Karen Russell’s The Antidote is set in “Uz,” a fictional Nebraska town during the Dust Bowl era. This historical novel unfolds against the backdrop of two actual weather catastrophes: the Black Sunday dust storm of April 14, 1935, and the Republican River flood that occurred a month later following a 24-inch rainfall. These disasters swept through the plains, damaging farmland and deepening the economic effects of the Great Depression. The story begins with Uz already in decline, suffering from both the Great Depression and the prolonged Dust Bowl drought.

Throughout the book, Russell blends real historical experiences with magical elements. The central character is Antonina, a prairie witch known as “the Antidote.” Acting as a healer, she claims the ability to treat her customers by removing the memories that torment them with grief and regret.

The book includes a serial killer murder mystery, basketball, an institution for unwed mothers, and much more. It also explores themes of immigration, settlement, the abuse of Native peoples, and environmental damage.

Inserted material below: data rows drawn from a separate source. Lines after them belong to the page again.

Simulation summary

Compound	Space group	System	Functional	Remark	Result
ZrTi2Sn2S10	C2/m	-	rVV10	-	bulk modulus B 36 GPa
YPd2Ge2(100) surface	I4/mmm	8.4-Å-thick slab	optB88-vdW	-	density of states within about 0.2 eV of the Fermi energy 0.605 states/eV per atom
spinel ZnGa2O4	-	substitutional scandium impurity at the gallium site, 1/8 substitution	rev-vdW-DF2	doubtful: it includes the strain energy of another functional's geometry	ΔE_sub -4.0 eV
famatinite-type In3GaAs4	-	neutral indium on the gallium site, 32-atom supercell, elemental reference states	vdW-DF	doubtful: it includes the strain energy of another functional's geometry	defect formation energy 0.7 eV
Y6AsN2S2(110) surface	C2/m	15.9-Å-thick slab	LDA	-	density of states within about 0.2 eV of the Fermi energy 0.479 states/eV per atom
La4Cu4O4SSe3	P4mm	substitutional gadolinium impurity at the lanthanum site (site 3 of 3), 1/8 substitution	DD-r2SCANH	-	calculated largest E_g near the Fermi energy 2.933 eV; calculated E_gap (HOMO-LUMO) 2.933 eV; total spin magnetic moment of the cell 7 μB; maximum spin magnetic moment on a single atom 6.937 μB
Ba2MgSbO6	Fm-3m	-	r2SCAN+SOC	-	density of states within about 0.4 eV of the Fermi energy 0.657 states/eV per atom
SrMg4	I4/m	(110) surface, 20.3 Å film	HISS	doubtful: it includes the strain energy of another functional's geometry	surface energy γ 0.7 J m⁻²
HfGeN2O(010) surface	Cc	6.2-Å-thick slab	PBEsol	doubtful: the cells may differ in a second way, such as a distortion that only some of them made, so their differences needn't come from the stated change	electron affinity 3.8 eV
TiTa8(100) surface	I4/mmm	14.7-Å-thick slab	HSEsol	-	density of states within about 0.2 eV of the Fermi energy 0.914 states/eV per atom
WPt2Cu	P4/mmm	-	PET-MAD-S 1.6 (machine-learned potential)	-	formation energy per atom -0.3 eV per atom
FrMnBr3	P6_3/mmc	-	PBEsol	not the ground state	lattice constant a 7.621 angstrom; c 6.415 angstrom; density 5.329 g/cm^3; mean nearest-neighbour distance 2.887 angstrom; average distance from Fr to its 12 nearest neighbors 3.874 angstrom
BaCaMnTe3	Cmcm	neutral calcium on the barium site, 36-atom supercell, elemental reference states	PBEsol	not the ground state	defect formation energy 0.9 eV
Zr2AuAg	I4/mmm	(100) surface, 8.5 Å film	HISS	doubtful	density of states within about 0.2 eV of the Fermi energy 0.868 states/eV per atom
Zr6RhSn	Pm-3	-	PBEsol+DMFT	-	maximum PM-phase persistent d-shell moment 0.014 μB; max. instantaneous d moment 1.261 μB
Nb2O3(100) surface	C2/c	8.2-Å-thick slab	HISS+SOC	doubtful	calculated VBM–CBM gap 0.3 eV
ScO	R-3m	-	rev-vdW-DF2	doubtful: it includes the strain energy of another functional's geometry	formation energy per atom -3.1 eV per atom
GaAl3N4	P2_1	substitutional indium impurity at the gallium site, 1/4 substitution	PBEsol	-	ΔE_sub 1.5 eV
TlAlI4	P21/c	Te substituting for I (site 1 of 4), 1 in 16	TASK	doubtful: the moment doesn't fit the electron count, so bands are partly filled on this k-mesh	maximum spin magnetic moment on a single atom 0.463 μB
Ti3Ga(111) surface	Pm-3m	13.7-Å-thick slab	r2SCAN	-	surface energy γ 2.0 J m⁻²
Fe3CuSb4Te4	Pm	-	PET-OMat-S (machine-learned potential)	not the ground state	formation energy per atom 0.2 eV per atom
AuAl(001) surface	P4/nmm	10.5-Å-thick slab	TASK	-	work function φ 3.8 eV
Hf3Nb2Mo3C4	P3m1	substitutional tungsten impurity at the molybdenum site (site 2 of 3), 1/12 substitution	r2SCAN	-	density of states within about 0.4 eV of the Fermi energy 0.656 states/eV per atom
LaAuO	R-3m	-	PBEsol	-	lowest zone-center optical phonon frequency (negative if imaginary) 67.50 1/cm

Other prominent characters include a teenage basketball star and witch’s apprentice whose mother was murdered by a serial killer; the girl’s uncle, a wheat farmer whose land was mysteriously spared from the drought and dust that plagued the region; and a New Deal Resettlement Administration photographer who arrives in Uz to document rural poverty and whose magical camera captures visions of the past and future. Memory serves as a central theme connecting the book’s four eccentric narrators.

The Antidote is Karen Russell’s second novel and a finalist for the National Book Award. Her earlier novel, Swamplandia!, was a finalist for the Pulitzer Prize in Fiction.

Russell, Karen. The Antidote. Knopf. 2025.